There’s one question often posed by new clients that I always struggle to answer.
“So, what are you into?”
This is a bit like walking up to the Safeway customer service desk and asking, “So, what do you have here to eat?”
Answered honestly, it’s a question that gets me in trouble. To a client I don’t know, my reply needs to communicate that I’m open to experimentation and adventure, but not so much as to scare them off.
If the mild to wild spectrum was rated from zero (reading the Sears catalogue while playing footsies) to one hundred (where felching is merely flirting), I would probably be somewhere in the mid-60s. Not too extreme, but enough to justify my ownership of a duffel bag stuffed with leather, metal and silicone toys, gathered over the years from the back ends of sex shops.
However, when a client’s tastes live somewhere around the mid-20s, mentioning my bag o’ tricks is a bad idea. That’s difficult for me not to do, as I’ve become so comfortable talking about sex that I often misjudge what’s commonplace and what might shock a suburbanite.

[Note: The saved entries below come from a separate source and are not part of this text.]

Estimates, from a fitted model

Columns: ML-estimated transverse sound velocity [mm/μs]; ML-estimated bulk modulus [gigapascals]; ML-estimated Debye characteristic temperature [kelvin]; ML-estimated coefficient of thermal expansion [10⁻⁶/K]
FePd6, 2.27, 189, 300, 13
Cd2SnGeP4, 2.66, 72, 310, 5.9
Ba0.94Sr0.06F2, 2.26, 57, 280, 21
CSnTe3, 1.32, 21.5, 130, 16
Zr0.37O0.75Ir0.98Sb0.9, 2.43, 164, 280, 8
ScNbSe5, 2.06, 42.4, 220, 14
LaAlO, 2.91, 90, 350, 12
Cs4EuF6, 1.58, 24.7, 170, 27
tetragonal SbAg0.05Se4Cu2.95 (I-42m, #121), 1.98, 63, 240, 10
Sc6SiTe5, 2.60, 65, 270, 14
P21/c Cd0.25Zn0.75P4, 3.26, 62, 370, 8
Zr0.64Ti0.36CoSb, 3.16, 132, 400, 9
Mo2Pd, 2.78, 245, 380, 8
K8Zn13.25Cu4.75Sb28, 1.90, 36.7, 200, 20
KSbRu, 1.88, 29.9, 190, 25
Y4Te12Sn3, 1.73, 31.6, 180, 14
NiGeTe3, 1.64, 36.7, 180, 14
CrGeSe3, 1.95, 41.0, 230, 11
Pnnm Sn4Se3, 1.74, 33.8, 200, 18
I4/mmm CoAu7, 1.27, 163, 170, 16
Mg1.9Ca0.1Ge0.79Sn0.2Sb0.01, 3.51, 51, 430, 15
AsTe3Ge, 1.66, 34.5, 180, 15
Ge0.98Si0.02C, 5.3, 193, 740, 3.5
Sr2CdSb2, 2.02, 37.4, 210, 15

## rhombohedral NaHgSeS (R3m)
ML-DFT-r2SCAN results
hole effective mass along the c axis: 2.2 m_e

## monoclinic Cu3Ti(AsO4)4 (Pm)
ML-DFT-r2SCAN results
hole effective mass along the c axis: 5 m_e

## TlYGeCl6 (P312)
ML-r2SCAN+rVV10 results
hole effective mass along the c axis: 2.3 m_e

## monoclinic Al39HfN40 (Cm)
ML-DFT-r2SCAN results
hole effective mass along the c axis: 4 m_e

## GaSnBrCl4 (C2/m)
ML-r2SCAN+rVV10 results
hole effective mass along the c axis: 1.7 m_e

## rhombohedral Mn3B7O13Cl (R3c)
ML-r2SCAN+U results
hole effective mass along the c axis: 14 m_e

## rhombohedral Rb3VO3Se (R3c)
ML-r2SCAN+rVV10 results
hole effective mass along the c axis: 11 m_e

## rhombohedral MgSr7MnTi7O24 (R3m)
ML-r2SCAN+U results
hole effective mass along the c axis: 2.2 m_e

## orthorhombic SrSi6N8 (Imm2)
ML-DFT-r2SCAN results
hole effective mass along the c axis: 2.5 m_e

## monoclinic Sr16Ni15OsO48 (Cm)
ML-r2SCAN+U results
hole effective mass along the c axis: 8 m_e

## monoclinic Ca3V4(PO4)6 (P2_1)
ML-r2SCAN+U results
hole effective mass along the c axis: 15 m_e

## monoclinic ZrBi2F8 (C2/m)
ML-DFT-r2SCAN results
hole effective mass along the c axis: 1.4 m_e

## monoclinic Cs4TiTlF11 (P2_1/c)
ML-DFT-r2SCAN results
hole effective mass along the c axis: 30 m_e

## Se4H6CuO5 (Pmn21)
ML-r2SCAN+rVV10 results
hole effective mass along the c axis: 4 m_e

## rhombohedral Sr7Ti(BO3)6 (R-3)
ML-DFT-r2SCAN results
hole effective mass along the c axis: 10 m_e

## CsLiCdO2 (C2/m)
ML-DFT-r2SCAN results
hole effective mass along the c axis: 2.7 m_e

## rhombohedral Mg3Al2S6 (R3)
ML-r2SCAN+rVV10 results
hole effective mass along the c axis: 2.4 m_e

## trigonal Rb3Bi(AsO4)2 (P-3m1)
ML-DFT-r2SCAN results
hole effective mass along the c axis: 2.7 m_e

## monoclinic Zr2Ag2Sn5HgSe16 (P2_1/c)
ML-r2SCAN+rVV10 results
hole effective mass along the c axis: 2.1 m_e

## Lu2TiUO8 (I-4m2)
ML-r2SCAN+U results
hole effective mass along the c axis: 4 m_e

## KAlTe2 (I4/mcm)
ML-r2SCAN+rVV10 results
hole effective mass along the c axis: 1.3 m_e

## PbAl2Se2S2 (Cccm)
ML-r2SCAN+rVV10 results
hole effective mass along the c axis: 0.8 m_e

## orthorhombic Tl2FeF5 (Cmcm)
ML-DFT-r2SCAN results
hole effective mass along the c axis: 1.7 m_e

## trigonal Cs4Rb2Np2PaAg3I18 (P-3m1)
ML-r2SCAN+U+rVV10 results
hole effective mass along the c axis: 10 m_e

# Properties predicted by machine learning for possibly hypothetical materials (not calculations)

ML-r²SCAN run on LiIO3 (lithium iodate) (space group I4cm), temperature: 300 finished: mean lattice thermal conductivity with one isotope of each element at 300 K by the Boltzmann equation in r2SCAN = 1.9 W/(m K)
ML-r2SCAN+U run on BaSr3Fe2Ta2O12 (space group P4/mmm), neutral V_O, in the oxygen-rich limit finished: defect formation energy = 4.6 eV
ML-r²SCAN run on CoN (cobalt mononitride) (space group P4_2/mnm), (1 0 0) surface finished: surface energy = 1.3 J/m2
ML-r²SCAN run on amorphous Si45Ni43Al12 oxide (remark: a learned potential made the glass) finished: static dielectric constant = 6.7
ML-r²SCAN run on a-Si0.5Y0.22Sc0.19Mg0.09O1.705 (remark: a learned potential made the glass) finished: predicted gap with tail states = 4.5 eV
ML-r²SCAN run on TiSi2GeSb3S2 (space group I-4m2) finished: plasma frequency = 2.8 eV
ML-r2SCAN and r2SCAN+rVV10 run on Rb2S (rubidium sulphide) (space group Fm-3m) finished: static permittivity = 5.6
ML-r2SCAN with HSE06 band edges run on Hf5Si3 on GaN(10-10) (remark: this method failed a lab check) finished: electron barrier = 0.7 eV
ML-r²SCAN run on a-Si0.81Lu0.19O1.905 (remark: a learned potential made the glass) finished: static dielectric constant = 5.4
ML-r2SCAN+U run on CrNbF6 (space group I4/mmm), Cr and Nb on each other's sites, charge: 0 finished: energy to exchange two nearby atoms = 1.3 eV
ML-RPBE run on NiPtZn2 (space group Pmc21), (110) surface finished: adsorption energy of H by RPBE = -0.3 eV
ML-HSE run on a-Ga0.13Ge0.09Si0.3Se0.48 (remark: a learned potential made the glass) finished: predicted gap without tail states = 2.2 eV
ML-r2SCAN+rVV10 run on BP(110)/tetragonal ZrO2(001) interface (remark: this method failed a lab check) finished: work of separation = 1.5 J/m²
ML-r2SCAN+U run on CaNiGe2O6 (space group P2_1/c) finished: hole mass = 9 m_e
ML-r²SCAN run on Zr8CuH3 (space group P4/mmm) finished: shear modulus = 41 GPa
ML-r²SCAN run on Zr7SiO16 (space group Immm) finished: energy of formation = -3.6 eV/atom
ML-DD-RSH-CAM with spin-orbit coupling run on Na2BeS2 (space group Ibam) finished: predicted band gap = 5.7 eV
ML-r2SCAN+U run on SrAcCrGeO6 (space group P-1) finished: energy of formation = -2.9 eV/atom
ML-r2SCAN+rVV10 run on Sn4H10CuN12 (space group P2_1/c) finished: hole mass = 9 m_e
ML-r2SCAN+U and HSE06 run on Cr2(PO4)Br (space group P21/c) finished: static permittivity = 9
ML-r²SCAN run on MgIn2S4 (magnesium indium sulfide) (space group I-4), (1 0 0) surface finished: surface energy = 0.6 J/m2
ML-r²SCAN run on CuO2 (space group Pa-3) finished: predicted band gap = 0.0 eV
ML-r2SCAN+rVV10 with HSE06 band edges run on monolayer WSSe (Se side down)/Cu(100) (remark: this method failed a lab check) finished: electron barrier = 0.9 eV
ML-r²SCAN run on Sr3Al8Cu8SiWAu2 (space group P4/nmm) finished: energy of formation = -0.3 eV/atom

My early attempts to answer the “what are you into” question were awkward, to say the least. “Mild to wild” means very different things to different people. I’d be talking to the guy who only uses four colours of crayon like he’s got a 200 pack with the built-in sharpener. If I said the wrong thing —like dildo, for instance —the discomfort coming from the other end of the phone was palpable.
Asking the question back was useless. The conversation usually then disintegrated into the wheel-spinning “I don’t know, what do YOU want to do?” cycle.

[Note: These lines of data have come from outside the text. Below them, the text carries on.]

Estimates, from a fitted model

Columns: ML-estimated bulk modulus [GPa]; ML-estimated highest Raman-active frequency [cm-1]; ML-estimated average volume per atom [Å³]; ML-estimated Young's modulus [GPa]; ML-estimated hardness H [GPa]
Zn₀.₅₇Cd₀.₄₃Te is 45.3 183 30 49.8 0.9
NaMn0.97Fe0.03PO4 [Pnma] is 87 1125 11.5 104 4.0
HfSnO₄ is 208 777 11.8 248 10
IrSnPd2 [Fm-3m] is 197 185 15.4 153 3.3
BaPd₁₃ is 156 222 16.3 123 1.5
As₃Be₃ClNa₄O₁₂ is 59 1022 13.5 77 3.4
Tb₀.₂Ho₀.₈Sb is 65 166 29 97 3.1
KCaF₃ is 50 376 16.8 70 0.9
CaMnAs₂O₅ is 57 803 14.7 68 3.5
Ca2LaTaN4 is 103 806 16.2 131 7.7
ordered CuTe₁.₅Se₁.₅ is 45.7 210 25 47.5 2.0
YZnCu₄ is 107 262 15.0 127 6.1
SrAs₂ is 41.6 232 26 59 3.0
Rh₄B₃ is 252 633 10.8 241 10
EuPb₂ is 39.7 123 31 50 0.9
BiNZn₃ [Pm-3m] is 82 379 16.7 80 2.7
Te₃Ru₂ is 94 242 22 119 4.0
YPb is 60 138 28 83 1.5
Ba3Ti is 11.0 140 49 15.1 0.62
GdPd₃Si₀.₀₀₄₄B₀.₄₃₅₆ is 146 385 16.0 129 4.3
AlS is 31.9 478 21 53 2.5
DyRhO₃ is 200 644 11.4 212 13
ZrSc2 is 65 214 24 81 1.3
CeAlN₀.₈Ge₀.₂ is 99 549 18.4 146 7.5
Li(FeSb₃)₄ [Im-3] is 91 287 22 123 4.2
Y₂Sn₂Se₇ is 42.7 246 26 55 2.2
MnTi2N5 is 182 883 10.7 224 10
Ho₂SrIn₂O₇ is 156 678 13.6 176 8
FeSeO₃ is 66 823 12.9 85 4.0
K₁.₅₂Na₀.₄₈MgC₂O₆ [R-3m] is 56 1430 12.1 75 3.0
TeCl2O is 13.3 772 25 19.7 0.9
CsSn₃ is 16.7 168 39 22.8 1.1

ML-r²SCAN predicts that an amorphous SiO2/HfO2 stack with an oxide layer whose cations are 50% lithium and 50% magnesium (remark: a learned potential made the glass; this method failed a lab check; the HfO2 is largely crystalline) has a Vth change of -0.658 V.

Properties predicted by machine learning for known or invented materials (not first-principles results):

RbCaN (rubidium calcium nitride) [P4/nmm, tetragonal] by ML-r2SCAN+rVV10 shifted to the HSE06 gap -> ideal solar cell efficiency η (thickness L = 0.5 μm, direct absorption) 7.7 %
Sr$_{3}$IBr$_{5}$ [Cmmm, orthorhombic] by ML-r2SCAN+rVV10 shifted to the HSE06 gap -> ideal solar cell efficiency η (thickness L = 0.5 μm, direct absorption) 0.0 %
Ac$_{4}$VOSe$_{6}$ [P6$_{3}$mc, hexagonal] by ML-r2SCAN shifted to the HSE06 gap -> ideal solar cell efficiency η (thickness L = 0.5 μm, direct absorption) 3.5 %
C$_{19}$H$_{13}$IN$_{2}$O$_{2}$ [P2$_{1}$, monoclinic] by ML-r2SCAN+rVV10 shifted to the HSE06 gap -> ideal solar cell efficiency η (thickness L = 0.5 μm, direct absorption) 1.2 %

Neural-network predictions for real and hypothetical materials

SnMn4Ca3F19 in No. 1
functional: ML-r²SCAN+U shifted to the HSE06 gap
index of refraction at 589 nm: 1.53

Ga3YS6 in No. 148
functional: ML-r²SCAN shifted to the HSE06 gap + spin-orbit coupling
index of refraction at 589 nm: 2.85

Co2Cr4O5F7 in No. 1
functional: ML-r²SCAN+U shifted to the HSE06 gap
index of refraction at 589 nm: 1.98

AlBiTeCl4 in No. 4
functional: ML-r²SCAN shifted to the HSE06 gap + spin-orbit coupling
index of refraction at 589 nm: 2.45

Sn12H17ClN3O6 in No. 43
functional: ML-r²SCAN+rVV10 shifted to the HSE06 gap
index of refraction at 589 nm: 2.41

RbSrVO4 in P21/m
functional: ML-r²SCAN shifted to the HSE06 gap
index of refraction at 589 nm: 1.82

Zn2Be3MgTe5S in No. 36
functional: ML-r²SCAN+rVV10 shifted to the HSE06 gap
index of refraction at 589 nm: 2.73

Ge11H12N2O9 in No. 2
functional: ML-r²SCAN+rVV10 shifted to the HSE06 gap
index of refraction at 589 nm: 1.98

RbCa2Br5 in Immm
functional: ML-r²SCAN+rVV10 shifted to the HSE06 gap
index of refraction at 589 nm: 1.80

RbLiFeAsO4F in No. 62
functional: ML-r²SCAN+U shifted to the HSE06 gap
index of refraction at 589 nm: 1.68

AlPbLiO4 in No. 156
functional: ML-r²SCAN shifted to the HSE06 gap
index of refraction at 589 nm: 2.03

PdZn2Ba4Se2O13 in No. 146
functional: ML-r²SCAN shifted to the HSE06 gap
index of refraction at 589 nm: 2.15

AuScS2 in No. 14
functional: ML-r²SCAN shifted to the HSE06 gap
index of refraction at 589 nm: 3.22

MgSr2As2 in No. 36
functional: ML-r²SCAN+rVV10 shifted to the HSE06 gap
index of refraction at 589 nm: 3.22

VAgFeCl6 in No. 5
functional: ML-r²SCAN+U+rVV10 shifted to the HSE06 gap
index of refraction at 589 nm: 2.07

YLiSe2 in No. 194
functional: ML-r²SCAN shifted to the HSE06 gap
index of refraction at 589 nm: 2.58

HgO2H2 in No. 164
functional: ML-r²SCAN+rVV10 shifted to the HSE06 gap
index of refraction at 589 nm: 2.00

CaSr2O3 in No. 15
functional: ML-r²SCAN shifted to the HSE06 gap
index of refraction at 589 nm: 1.86

BaZnSn2Se6 in P1
functional: ML-r²SCAN+rVV10 shifted to the HSE06 gap
index of refraction at 589 nm: 2.92

CdEr2BaO5 in No. 62
functional: ML-r²SCAN shifted to the HSE06 gap
index of refraction at 589 nm: 2.04

N2H7GaF4 in No. 12
functional: ML-r²SCAN+rVV10 shifted to the HSE06 gap
index of refraction at 589 nm: 1.48

PtCdF6 in No. 148
functional: ML-r²SCAN shifted to the HSE06 gap
index of refraction at 589 nm: 1.70

BiKTeS in No. 160
functional: ML-r²SCAN shifted to the HSE06 gap + spin-orbit coupling
index of refraction at 589 nm: 4.08

CsKGe2Bi2Te6 in No. 2
functional: ML-r²SCAN+rVV10 shifted to the HSE06 gap
index of refraction at 589 nm: 4.24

In almost every one of these cases, all the client actually wants is what I call basic cable: kissing, cuddling, body contact, oral, give or take anal. I take these to be the bare minimum of services that an escort needs to have available.
Asking what I’m into always implied to me that the client was fishing for a specialty channel. So I began to answer with what I’m not into: blood, scat or unsafe, with watersports (receiving) and rimming (giving) decided on a case-by-case basis. Usually, this works to establish some common ground.
The most satisfying response, however, I read off of another escort’s website, and I’ve been stealing it ever since: “I’m into guys that are comfortable in their own skin, and are able to relax enough to enjoy receiving pleasure.”
I owe you one, Juan Latino Vancouver. It’s the absolute truth. I’ve never found anything in the back room of a sex shop that makes for a better time than that.